Experimental study to differentiate mechanical behaviours of TMCP and QT high strength steel at elevated temperatures

• Published in: Construction & building materials Vol. 242; p. 118105
• Main Authors: Xiong, Ming-Xiang, Liew, J.Y. Richard
• Format: Journal Article
• Language: English
• Published: Elsevier Ltd 10.05.2020
• Subjects: Fire; Heat-treatment; High strength steel; Mechanical properties; Microstructure changes; Thermal creep; Mechanical properties; Microstructure changes; Thermal creep; Heat-treatment; Fire; High strength steel
• ISSN: 0950-0618; 1879-0526
• DOI: 10.1016/j.conbuildmat.2020.118105

•QT and TMCP HSS have different mechanical properties at elevated temperatures.•TMCP-S690 has similar elastic modulus but smaller yield strength than QT-S690 above 400 °C.•Stress-strain curves of QT and TMCP HSS at elevated temperatures can be fitted by EC 3 model.

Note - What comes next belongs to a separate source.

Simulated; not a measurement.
{"formula": "K2Li2NpO4", "space_group": "C2/m", "property": "orbital make-up of the electronic states", "method": {"name": "r²SCAN+U (U = 1 eV on Np), with Löwdin's projections of the states", "program": "dft", "known_error": "We haven't tested it with a U on an f shell, and without a U another choice of orbitals often changes a share by 10 to 60% of itself, and typically moves a centre by 0.1 eV, or by 0.3 for an early metal's d and 0.7 for a metal's p."}, "notes": ["The DFT code projects the states on free atoms' orbitals, made orthogonal by Löwdin's method, and our own script averages over energy, so counts and shares are approximate.", "A shell's centre is the mean energy of the middle 80% of its filled states, over all its element's atoms, and its marks are the means around their 10% and 90% points. Its count includes its share of the bonds, so a formally empty shell has one too.", "What a shell has below the lowest energy that is counted, as in the 2s bands of N, O and F, is left out, so its count can be short.", "Energies are from the valence-band top, and states are counted down to −12 eV, or −17 for K 3p. A shell may have gaps between its marks, so its centre is a mean and needn't be a level. Weight in a distant band can pull a mark far out, and the centre too.", "The U lowers the filled states of the shell that it acts on and raises the empty ones, so these figures depend on its size.", "In reality the 5f states of Np are much changed by spin–orbit coupling and by correlation, which are left out, so their figures are only a rough guide.", "The shares of the highest filled and the lowest empty state are means over any states that are degenerate with them. Those within 0.3 eV can differ, since a flatter band nearby can outweigh that state.", "The rest of the states lies in shells that aren't named, such as most elements' outer s, or in no orbital, as between the atoms. Most metals' empty p shells aren't projected on, so their neighbours' counts and shares take in part of that weight.", "The d shell of Np is wide enough to take in part of the neighbours' states, so its weight in the filled states can be too high.", "The remaining notes are on the crystal's structure and ground state.", "The ground state's moments on neptunium are the spins alone, without the orbital moments that spin–orbit coupling brings. The real moments on neptunium, and their order, may be quite different, or they may vanish.", "With spin–orbit coupling a gap in r²SCAN+U is usually too narrow, so it needn't be nearer the real one than the gap without.", "r²SCAN+U can choose the wrong magnetic order, or give one to a crystal that really has none."], "caution": "The crystal's structure or ground state is in some doubt; see the notes after the results.", "values": {"filled_shells": {"K 3p": {"electrons_per_atom": 5.9, "centre_eV": -14.44, "lower_mark_eV": -14.7, "upper_mark_eV": -14.2}, "Np 6d": {"electrons_per_atom": 1.5, "centre_eV": -3.85, "lower_mark_eV": -4.4, "upper_mark_eV": -2.8}, "Np 5f": {"electrons_per_atom": 3.8, "centre_eV": -1.04, "lower_mark_eV": -3.2, "upper_mark_eV": -0.1}, "O 2p": {"electrons_per_atom": 5.0, "centre_eV": -3.01, "lower_mark_eV": -4.1, "upper_mark_eV": -2.1}}, "shares_within_0.3_eV_of_the_valence_band_top_percent": {"Np 5f": 79, "O 2p": 19, "the rest": 2}, "shares_within_0.3_eV_of_the_conduction_band_bottom_percent": {"Np 5f": 89, "O 2p": 5, "Np 6d": 3, "the rest": 3}, "shares_of_the_highest_filled_state_percent": {"Np 5f": 80, "O 2p": 19, "the rest": 1}, "shares_of_the_lowest_empty_state_percent": {"Np 5f": 87, "Np 6d": 6, "O 2p": 4, "the rest": 4}, "other_spins_edge_below_the_valence_band_top_eV": 1.8, "other_spins_edge_above_the_conduction_band_bottom_eV": 0.37, "top_and_bottom_have_opposite_spins": false}, "structure": {"cell": {"a": 12.417, "b": 3.49, "c": 6.46, "beta": 112.38}, "sites": [["K", "4i", 0.1399, 0, 0.5694], ["Li", "4i", 0.3165, 0, 0.0202], ["Np", "2a", 0, 0, 0], ["O", "4i", 0.1941, 0, 0.1359], ["O", "4i", 0.4828, 0, 0.2153]], "relaxed_in": "r²SCAN+U (U = 1 eV on Np)", "starting_structure": "a calculated one from the Alexandria database"}, "ground_state": {"method": "r²SCAN+U", "program": "dft", "energy_above_hull_meV_per_atom": 27, "magnetic_order": "ferromagnetic", "kind_of_order_is_decided_in_this_method": false}, "notes_on_the_results": {"notes": ["The highest energy at which K 3p holds most of the states is −14.11 eV, and the next band begins 9.45 eV above that.", "The remaining notes are on the crystal's structure and ground state.", "The magnetic order is undecided, since the lowest states are too close to rank with confidence.", "The electrons with a U may settle in several states, and this is the lowest that a search found in this cell."]}, "run_times": {"this_property": ["r²SCAN+U single point with density of states (9 atoms, 320 k-points, 2,890-point k-mesh for the density of states, spin-polarised): 1.9 min on 16 vCPUs (Intel Xeon)."]}}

High strength steel (HSS) has gained its popularity in high-rise and large-span structures in which fire is one of the extreme scenarios that needs to be considered in structural design. In view of different types of HSS manufactured from different heat-treatment processes, their mechanical behaviours under fire would be different. However, previous studies and modern design codes show inadequacy of information on their temperature-dependent mechanical properties, especially their mechanical differences due to the different heat-treatment methods. With the research gap being identified, high-temperature coupon tests were conducted on two types of S690 steel respectively manufactured from thermo-mechanically controlled process (TMCP) and quenching and tempering (QT) process. Both steady- and transient-state test methods were adopted. Microstructure changes were discussed and temperature-dependent mechanical properties were compared with each other and with those of mild steel produced through hot-rolling process. The test results revealed that TMCP-S690 steel exhibited similar elastic modulus at elevated temperatures as QT-S690 steel but smaller effective yield strengths when the thermal creep was more significant above 400 °C. Through this study, the heat-treatment dependent thermal elongations, elastic moduli and effective yield strengths at elevated temperatures were recommended for fire resistant design of HSS structural elements. The stress–strain constitutive model was also provided for numerical modelling.